For sprint #0, all possible single fields are evaluated. For sprint #1 and subsequent sprints, only the top N (the default is 5, set via a configuration variable) fields from sprint #0 are considered. This keeps the swarm to a manageable size even if the dataset contains many, many fields.
Each sprint contains one or more “mini-swarms” (MS). There is one MS for each field combination in the sprint. For each MS, we evaluate multiple models (typically dozens) and eventually settle in on the best model found for that particular field combination. Within an MS, swarming will search over the parameter space and determine which model components to include in the model as well as the optimal values for each of the parameters in each component. The logic used within an MS is described below in the sections entitled “Choosing Scalar Parameter Values” and “Choosing Enumerated Parameter Values”. .
For prediction or anomaly detection models, the predicted field is always a member of the set of fields evaluated during the sprints, but its ultimate selection is optional and it may or may not end up being present in the best model. The fields evaluated during the sprints are fed into the bottom of the network (typically they end up going directly into the Spatial Pooler (SP) after being encoded). Regardless if the predicted field ends up being one of the fields ultimately chosen to enter the bottom of the network, it is always sent through a separate pathway directly to the classifier’s classifier input. This pathway is used for training the classifier only (it provides the “expected output” value for the classifier) and makes use of a separate, dedicated encoder. Since this pathway is required, it is outside of the field search logic.

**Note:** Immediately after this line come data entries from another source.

DFT results

DFT (PBEsol) predicts that a (0001)-oriented hexagonal potassium bismuthide surface (space group No. 194) (5.4 Å thick film) has a calculated band gap of 0.37 eV. As measured, HgS (α (trigonal)) has a band gap of 2.0 eV. r²SCAN-L predicts that mercury sulfide (space group No. 136) has a calculated band gap of 0.00 eV. hybrid DFT (HSE06) predicts that the (110) surface of MgCu2In (space group Fm-3m) (11.1 Å film) has a calculated band gap of 0.00 eV. HISS gives a (10-10)-oriented Zr6GeBi2 surface (space group No. 189) (6.6 Å thick film) a calculated band gap of 0.00 eV.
Simulation summary

amorphous InGaZnO4 with 6.9 OH per nm², reaction MoO2Cl2 → MoO2Cl* + Cl* at a full inhibitor layer of aniline (bound by aniline + OH* → C6H6N* + H2O; 4.3 per nm²), 1.16 nm² cell, gas at 10 Pa
functional: transition-state theory on HSE06-D3(BJ)//r2SCAN+rVV10
remark: not checked against measurements; an unconfirmed saddle; one patch of a glass that a learned potential made; the product can fall back, so it assumes a further step that takes 1 s; the slab has a lower form; with estimated vibrations
log10 of the net rate per site in s⁻¹, ignoring competing reactions (250 °C): -6.5
log10 of the net rate per site in s⁻¹, ignoring competing reactions (400 °C): -8.0
log10 of the net rate per site in s⁻¹, ignoring competing reactions (550 °C): -8.9

a 2-atom Cu cluster on α-cristobalite SiO2(101) with 4.9 F per nm², unreacted with the surface
functional: rev-vdW-DF2
remark: the same calculation in r2SCAN+rVV10 missed its lab check
energy of the heaped or upright form less the flat-lying form: -0.06 eV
r2SCAN meta-GGA run on monoclinic Ga₂RuLa (#11) finished: heat of formation = -0.62 eV per atom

## amorphous InGaZnO₄, O atom (bonded to 2 In and 1 Ga; 2.96 Å from the defect) at an O vacancy (charge 0; the missing O was bonded to 2 Ga and 1 Zn; nearest metals Ga at 1.4 Å, Ga at 1.5 Å, Zn at 2.8 Å, In at 2.9 Å and In at 3.4 Å)
r2SCAN results
remark: such values missed their lab check; a learned potential made the glass; includes a lasting rearrangement of the glass
¹⁷O NMR quadrupolar coupling parameter C_Q: 5.39 MHz
quadrupole asymmetry parameter η: 0.37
Simulation summary

[r²SCAN] diamond (carbon), Pd_C center, in the q = +2 charge state: Pd self-force constant (same in all directions) = 39.6 eV/Å²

Computed values

MnTcF6 (P2/c); r2SCAN with spin-orbit coupling; weak ferromagnetic moment per magnetic atom: 0.181 μ_B; canting angle: 2.83 deg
When Cu$_{Zn}$ (site 5 of 5) in Zn$_{7}$MgSSe$_{7}$ (No. 8) (7.14% Cu doping) is calculated with r2SCAN (remark: doubtful: the moment doesn't fit the electron count, so bands are partly filled on this k-mesh), the total magnetic moment per cell is 0.840 μB and the largest single-site spin moment (m$_{max}$) is 0.298 μB.
We ran PBEsol on a neutral C vacancy in NbAlC (P4/nmm) (48-atom cell, from the pure elements) (remark: doubtful) and found that its E$_{form}$ is 0.3 eV.
When H$_{i}^{0}$ in barium bromide (BaBr$_{2}$) (No. 157) (27-atom simulation cell) is calculated with CAM-B3LYP, the calculated widest band gap in the vicinity of the Fermi level is 5.550 eV, the calculated HOMO-LUMO gap is 5.550 eV, the total magnetic moment per cell is 1 μB and the largest single-site spin moment (m$_{max}$) is 0.264 μB.
When Sb$_{Au}$ in L12-ordered CuAu$_{3}$ (substitution level 1/24) is calculated with LDA (remark: doubtful: it includes the strain energy of another functional's geometry), the substitutional energy is 0.5 eV.
When the (110) surface of cubic BiRb$_{3}$ (thickness t = 15.8 Å) is calculated with MS-PBEl, the ionization potential (IP) is 2.4 eV.
We ran PBEsol on the (11$\bar{2}$0) surface of cadmium tin sulfide (CdSnS$_{2}$) (No. 186) (thickness t = 10.2 Å) and found that its surface energy per unit area is 0.2 J m-2.
We ran HSE06 on Fe$_{Si}^{0}$ in zirconium iron aluminum silicide (Zr$_{3}$FeAl$_{3}$Si$_{2}$) (No. 157) (27-atom simulation cell) and found that its mean density of states in a window of roughly ±0.4 eV centred on E$_{F}$ is 0.307 states/eV per atom.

For spatial classification models, the only difference in the field search logic is that the predicted field is not included in the list of fields to evaluate. Since we are trying to produce the predicted field at time t given the other inputs at time t, the predicted field is not known yet and can not be fed into the bottom of the network. It is still fed into the classifier’s classifier input though through the dedicated pathway described in the previous paragraph so that the classifier can learn. During inference, the classifier ignores this input.
This section describes the logic used within an MS to settle in on the best values for the scalar parameters of a model. This includes both integer and floating-point parameters.
Each MS uses a Particle Swarm Optimization (PSO) algorithm to find the optimal values for the scalar parameters. In a particle swarm, a number of particles (in this case models) are created initially. They are initially placed spread out within the parameter space and given random velocities. Each particle then evaluates its position with the parameter space (runs the model) and produces a fitness score (the result on the model’s error metric). From this fitness score and the fitness scores of the other particles, the particle then chooses a new position and the process is repeated. Once all particles have settled in and the global best fitness score stops improving, the MS ends.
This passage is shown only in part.